The JRC´s tsunami assessment modelling system includes four main components:
1) The Global Tsunami Scenario Database (GSD) is a set of 136 000 calculations performed using a theoretical model, with epicentres established around historical tsunami events. Calculations for earthquake magnitudes between 6.5 and 9.5 have been performed. The database provides a preliminary, immediate, estimate of tsunami consequences as soon as the real earthquake epicentre is known. The scenario database identifies the locations potentially affected as well as the predicted wave height.
2) The Tsunami Online Calculation System (OCS) uses the same model as the scenario database, but it is automatically initialised with the real earthquake parameters (epicentre and magnitude). The calculations start as soon as an earthquake with potential tsunami consequences is identified and the calculation time is in the order of 30–40 minutes.
3) The Tsunami Analysis Tool is a piece of software developed by the JRC to allow a proper analysis of Tsunami events in real time, during their occurrence, in order to give the possibility to quickly estimate the real potential consequences of a Tsunami; the objective is therefore to prepare to launch Warning Messages.. The software allows the direct comparison of scenario databases (GSD) or online calculations (OCS) with sea level measurements in real time though international channels.
4) The Tsunami Alerting Device (TAD) has been designed for installation in tsunami prone coastal areas. The TAD delivers warning messages to the population at risk in the quickest possible time. A prototype is currently operating in Setubal (Portugal). The TAD consists of a panel equipped with data receivers, a display, an alerting siren and a loudspeaker. It can be automatically activated by the GDACS system or can be connected with existing local sea level measurement systems. This allows the device to activate the alarm also in the case of dangerous waves of non-seismic origin such as those created by landslides.
Tsunamis are among the natural hazards that can result in the largest number of victims in single events. Only in recent years, Tsunamis caused more than 250 000 casualties in the Indian Ocean in 2004 and more than 25 000 in Japan in March 2011.
While the earthquakes that cause them cannot be predicted, it is possible to provide early warning about tsunamis if the distance between the seismic source and the coast is not too short. After the Indian Ocean disaster in 2004, the JRC has developed a system that uses sophisticated seismic and hydraulic modelling coupled with communication technologies to alert the humanitarian operators or Civil Protection bodies about tsunamis.

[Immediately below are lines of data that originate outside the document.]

Relaxed surfaces of Ni2SiZn (Fm-3m)

Miller indices refer to the conventional cell with roughly a = 5.6 Å. A slab's termination, or an adsorbate's site, needn't be the most stable one. Unless it was free, the lattice is the bulk crystal's, which may come from another functional.

A (110) slab (14 Ni, 7 Si and 7 Zn atoms), relaxed in r2SCAN:
28
Lattice="3.9773 0 0 0 5.6247 0 0 0 25.9118" pbc="T T F"
Zn 0 2.812 6.728
Si 0 0 7.007
Ni 1.989 1.339 7.098
Ni 1.989 4.286 7.098
Si 1.989 2.812 8.902
Zn 1.989 0 9.045
Ni 0 1.438 8.981
Ni 0 4.187 8.981
Si 0 0 10.968
Ni 1.989 1.425 10.967
Zn 0 2.812 10.979
Ni 1.989 4.2 10.967
Zn 1.989 0 12.956
Ni 0 1.394 12.956
Si 1.989 2.812 12.956
Ni 0 4.231 12.956
Si 0 0 14.944
Ni 1.989 1.425 14.945
Zn 0 2.812 14.933
Ni 1.989 4.2 14.945
Zn 1.989 0 16.867
Ni 0 1.438 16.93
Ni 0 4.187 16.93
Si 1.989 2.812 17.01
Ni 1.989 1.339 18.814
Ni 1.989 4.286 18.814
Si 0 0 18.905
Zn 0 2.812 19.184

A (331) slab (32 Ni, 16 Si and 16 Zn atoms), relaxed in r2SCAN with the first 26 atoms held:
64
Lattice="7.9546 0 0 1.9886 8.6683 0 0 0 24.3032" pbc="T T F"
Si 3.977 6.387 10.216
Si 7.955 6.387 10.216
Ni 1.989 5.018 10.539
Ni 5.966 5.018 10.539
Zn 3.977 3.65 10.861
Zn 7.955 3.65 10.861
Ni 1.989 2.281 11.184
Ni 5.966 2.281 11.184
Si 3.977 0.912 11.506
Si 7.955 0.912 11.506
Ni 3.977 8.212 11.829
Ni 7.955 8.212 11.829
Zn 1.989 6.843 12.152
Zn 5.966 6.843 12.152
Ni 3.977 5.475 12.474
Ni 7.955 5.475 12.474
Si 1.989 4.106 12.797
Si 5.966 4.106 12.797
Ni 3.977 2.737 13.119
Ni 7.955 2.737 13.119
Zn 1.989 1.369 13.442
Zn 5.966 1.369 13.442
Ni 0 0 13.765
Ni 3.977 0 13.765
Si 3.977 7.3 14.087
Si 7.955 7.3 14.087
Zn 3.982 2.754 7.086
Ni 2.061 1.247 7.519
Ni 5.89 1.236 7.52
Si 7.95 0.02 7.727
Si 5.965 8.603 7.668
Zn 1.994 5.885 7.934
Zn 5.957 5.906 7.958
Ni 3.965 7.371 8.095
Ni 7.962 7.351 8.089
Ni 3.978 4.627 8.659
Ni 7.951 4.676 8.694
Si 1.975 3.275 8.785
Si 5.976 3.27 8.792
Ni 7.953 2.067 8.941
Ni 3.975 1.791 9.319
Zn 1.878 0.486 9.668
Zn 6.07 0.48 9.668
Ni 1.989 7.608 9.893
Ni 5.96 7.75 9.912
Ni 1.994 5.937 14.392
Ni 5.966 6.079 14.41
Zn 4.088 4.533 14.635
Zn 7.85 4.539 14.635
Ni 1.991 3.228 14.984
Ni 5.967 2.952 15.362
Si 3.991 1.744 15.518
Si 7.945 1.749 15.511
Ni 5.97 0.342 15.609
Ni 1.988 0.392 15.644
Ni 3.989 6.316 16.209
Ni 7.947 6.336 16.214
Zn 1.997 7.781 16.345
Zn 5.96 7.802 16.369
Si 5.97 4.999 16.576
Si 1.99 5.084 16.635
Ni 3.905 3.771 16.784
Ni 8.03 3.783 16.783
Zn 1.984 2.264 17.217
Relaxed surfaces of MgGe3Li2 (Cmcm)

Miller indices refer to the conventional cell with roughly a = 3.6 Å, b = 10.0 Å, c = 12.0 Å. A slab's termination, or an adsorbate's site, needn't be the most stable one. Unless it was free, the lattice is the bulk crystal's, which may come from another functional.

A (110) slab (18 Ge, 12 Li and 6 Mg atoms), relaxed in r2SCAN+rVV10:
36
Lattice="5.1478 0 0 0 11.5211 0 0 0 24.5845" pbc="T T F"
Li 1.179 6.702 7.521
Li 1.179 10.579 7.521
Mg 1.231 2.88 7.757
Ge 3.75 2.88 8.078
Ge 3.692 6.737 8.1
Ge 3.692 10.545 8.1
Ge 5.003 0.901 8.923
Ge 5.003 4.86 8.923
Ge 5.032 8.641 8.852
Li 2.396 0.849 9.918
Li 2.396 4.912 9.918
Mg 2.377 8.641 9.912
Mg 4.673 2.88 10.916
Li 4.693 6.713 10.948
Li 4.693 10.569 10.948
Ge 1.989 2.88 11.944
Ge 1.997 6.72 12.001
Ge 1.997 10.562 12.001
Ge 3.422 0.959 12.584
Ge 3.422 4.802 12.584
Ge 3.43 8.641 12.641
Li 0.726 0.952 13.636
Li 0.726 4.808 13.636
Mg 0.746 8.641 13.669
Mg 3.042 2.88 14.673
Li 3.023 6.609 14.666
Li 3.023 10.673 14.666
Ge 0.387 2.88 15.732
Ge 0.416 6.661 15.662
Ge 0.416 10.621 15.662
Ge 1.727 0.976 16.484
Ge 1.727 4.784 16.484
Ge 1.669 8.641 16.507
Mg 4.188 8.641 16.828
Li 4.24 0.942 17.063
Li 4.24 4.819 17.063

Today, the “official” Tsunami warning systems, developed in the frame of UNESCO-IOC (Integovernmental Oceanographic Commission) rely only on seismic signals and provide information on the arrival times of the tsunami wave along coastal areas. Other National Systems are more advanced: for example the Japanese national tsunami warning system relies on pre-calculated tsunami scenarios, allowing it to issue a first alert within 3 minutes of an earthquake that scores more than 6.5 on the Richter scale.